[Assignment]:
Transcribe exactly the lines that fall between the one holding "MgAu₂Ga (P6₃/mmc), (101̄0)-oriented" and the one holding "HfCoAl₂, film, in", inclusive, from the entries below.

--------

Simulation summary

| Crystal | Space group | Functional | Result |
|---|---|---|---|
| ZnBeS₂ | I4̄2d, tetragonal | HSE06 | theoretical band gap 4.15 eV |
| K₂SnI₂Cl₂ | C2/m, monoclinic | r²SCAN+rVV10 | electron mass (along b) 0.25 m_e; electron mass (at 2° from c) 1.1 m_e; electron mass (at 2° from the normal to the bc plane) 5.8 m_e |
| MgCuIn | Pnma, orthorhombic | r²SCAN | reflectance (450 nm) 52 %; reflectance (550 nm) 59 %; reflectance (633 nm) 73 %; reflectance (650 nm) 75 % |
| Cs₂CdBrCl₃ | Immm, orthorhombic | r²SCAN | r2SCAN gap without the coupling 3.44 eV |
| Y₅PtSb₂ | Pnma, orthorhombic | r²SCAN+rVV10 | states at the Fermi level per eV per atom of its element (Y 4d) 0.57; states at the Fermi level per eV per atom of its element (Pt 5d) 0.089; states at the Fermi level per eV per atom of its element (Sb 5s) 0.007; states at the Fermi level per eV per atom of its element (Sb 5p) 0.070 |
| Ce₃IrI₃ | I4₁32, cubic | r²SCAN+rVV10 | states at the Fermi level 0.19 per eV per atom |
| CsKTl₂Cl₈ | I4̄, tetragonal | r²SCAN+rVV10 | hole mass (in the ab plane) 8.9 m_e; hole mass (along c) 26 m_e |
| ZrSnS₂ | R3̄m, rhombohedral | r²SCAN | theoretical band gap 0.00 eV |
| Cr₃FeIr₁₂ | P4/mmm, tetragonal | r²SCAN | formation energy -0.20 eV/atom |
| TlAsBr₄ | C2/c, monoclinic | r²SCAN+rVV10 | mean electron effective mass 0.48 m_e |
| Ag5(AsO4)Se | P4/nmm | r²SCAN | electrons per atom (filled shells, Ag 4d) 9.8; band centre from the valence band top (filled shells, Ag 4d) -3.16 eV; electrons per atom (filled shells, As 4s) 0.5; band centre from the valence band top (filled shells, As 4s) -9.60 eV; electrons per atom (filled shells, As 4p) 1.2; band centre from the valence band top (filled shells, As 4p) -6.14 eV |
| LaMnO₄ | I4₁/amd, tetragonal | r²SCAN+U | mean Bader charge (La) 2.25 e; mean Bader charge (Mn) 2.00 e; mean Bader charge (O) -1.06 e |
| BaPd₄Zn₈ | I4/mmm, tetragonal | r²SCAN | states at the Fermi level per eV per atom of its element (Ba 5d) 0.88; states at the Fermi level per eV per atom of its element (Pd 4d) 0.18; states at the Fermi level per eV per atom of its element (Zn 3d) 0.008 |
| Ti₄MnIr₅ | P4/mmm, tetragonal | r²SCAN | plasma frequency 4.57 eV; rms Fermi velocity 4.05 ×10⁵ m/s; resistivity times mean free path 9.95 ×10⁻¹⁶ Ω m²; lowest plasma frequency 2.06 eV; highest plasma frequency 5.40 eV; resistivity times mean free path along best axis 7.15 ×10⁻¹⁶ Ω m² |
| CsTiSe₃ | P1̄, triclinic | r²SCAN+rVV10 | volume 30.8 Å³/atom |
| PdIn₆Sb₂ | P6̄2m, hexagonal | r²SCAN+rVV10 | theoretical band gap 0.00 eV |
Ir₂BiSbSe₂ (P2₁) by PET-MAD-S 1.6 (machine-learned potential) → G_H 74.29 GPa, VRH Young's modulus 184.9 GPa, highest zone-center phonon frequency of the computed cell 222.1 cm-1, energy of mixing ΔE_mix (reference states: IrBiSe and IrSbSe, both in space group P213) 1.774 meV/atom, VRH Poisson's ratio 0.244, longitudinal wave speed c_L in a polycrystal 4.353 km s⁻¹
TaAu (P4/mmm), (101)-oriented surface, 11.8 Å thick film by DFT-LDA (remark: doubtful: it includes the strain energy of another functional's geometry) → surface energy γ 2.04 J m-2
MgAu₂Ga (P6₃/mmc), (101̄0)-oriented surface, 11.4 Å thick film by HSE06 hybrid DFT (remark: doubtful: it includes the strain energy of another functional's geometry) → surface energy γ 1.29 J m-2
HfCoAl₂, film, in (001) orientation,, slab thickness of about 13 Å, indexed in the ordered cell, Al atoms nearest the surface replaced with Ga by DFT (PBEsol) → work function φ 4.30 eV
In₂AlAs₂Sb (P1) by HSE06 hybrid DFT → calculated largest E_g near the Fermi energy 0.661 eV, calculated energy of the lowest unoccupied state relative to the highest occupied state 0.661 eV
La2Pd2Sn (P4/mbm), (101) surface, 12.2 Å film by DFT (PBEsol) → surface energy γ 1.16 J m-2
Ti4Ni3PtGe4 (P-43m) by DFT (PBEsol) → longitudinal wave speed c_L in a polycrystal 5.923 km s⁻¹, polycrystalline transverse sound velocity 3.258 km s⁻¹, Θ_D (elastic) 435.5 K
ordered Cd₀.₅Zn₀.₅Te (P4̄m2) by HSE06 hybrid DFT → calculated largest E_g near the Fermi energy 1.736 eV, calculated energy of the lowest unoccupied state relative to the highest occupied state 1.736 eV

RbTlS (C2/m, No. 12), neutral vacancy on the Rb sublattice, 36-atom host supercell; HSE; computed max. energy gap near EF: 2.166 eV; computed ε(lowest unoccupied) − ε(highest occupied): 0.000 eV
U4ReOsAl6 (P-3m1, No. 164), (10-10) surface plane, 9.0 Å thin film; r²SCAN (remark: doubtful); work function φ: 3.7 eV
Pb2SnSSe2 (Imm2, No. 44), (010) surface plane, 12.0 Å thin film; r²SCAN; specific surface energy: 0.1 J m-2
PuO (R-3m, No. 166), neutral vacancy on the O sublattice, 28-atom host supercell; r²SCAN (remark: doubtful); density of states N(E) averaged over approximately EF ± 0.4 eV: 0.851 states/eV per atom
First-principles data

## C<sub>4</sub>TaW<sub>2</sub>Zr (C2/m), at 3 GPa
LDA results
density of states within about 0.2 eV of the Fermi level: 0.242 states/eV per atom

## Fe4Co3Ni (I4/mmm)
MACE-MPA-0 (machine-learned potential) results
remark: without LO-TO splitting
highest zone-center phonon: 255 cm⁻¹

## AlAsPSb (R3m)
rev-vdW-DF2 results
density of states within about 0.2 eV of the Fermi level: 0.387 states/eV per atom
mean Fermi velocity: 8.559 10⁵ m/s

## GaAl4P4As (I-4)
GFN1-xTB (tight binding) results
lowest optical phonon at the zone centre (negative if imaginary): 106.4 cm⁻¹

## CuFeSi (P6<sub>3</sub>/mmc)
PET-OMat-S (machine-learned potential) results
remark: not the ground state
lowest optical phonon at the zone centre (negative if imaginary): 72.25 cm⁻¹

## TeZn (Pnma), at 0.5 GPa
PBEsol results
volume: 28 Å³ per atom
measured: TeZn (F-43m) at ambient pressure: volume = 28.22 Å³/atom (diffraction)

## CS<sub>2</sub>Sc<sub>4</sub>Se (Cccm)
HSE06 results
density of states within about 0.4 eV of the Fermi level: 0.303 states/eV per atom

## Na2LiSbS4 (C2)
TASK results
remark: doubtful: the cells may differ in a second way, such as a distortion that only some of them made, so their differences needn't come from the stated change
calculated band gap: 1.9 eV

First-principles data

compound, symmetry, theory, calculated band gap with spin-orbit coupling [eV], density [g/cm³], energy above competing phases [meV/atom]
Mg8Hg8Si16BiAs31, P1, r²SCANh, 1.35, 5.22, 27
DFT results

Q: What does HSE06 hybrid DFT give for K2Pd(CN)4 [P2_1/c]?
A: The average volume per atom is 21.3 Å³ per atom.
As measured, it has a volume of 20.44 Å³/atom (diffraction).

Q: What does r2SCAN+rVV10 give for Cs3PdF5 [Cmcm]?
A: The average volume per atom is 23.5 Å³ per atom.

--------

[Written reply]:
MgAu₂Ga (P6₃/mmc), (101̄0)-oriented surface, 11.4 Å thick film by HSE06 hybrid DFT (remark: doubtful: it includes the strain energy of another functional's geometry) → surface energy γ 1.29 J m-2
HfCoAl₂, film, in (001) orientation,, slab thickness of about 13 Å, indexed in the ordered cell, Al atoms nearest the surface replaced with Ga by DFT (PBEsol) → work function φ 4.30 eV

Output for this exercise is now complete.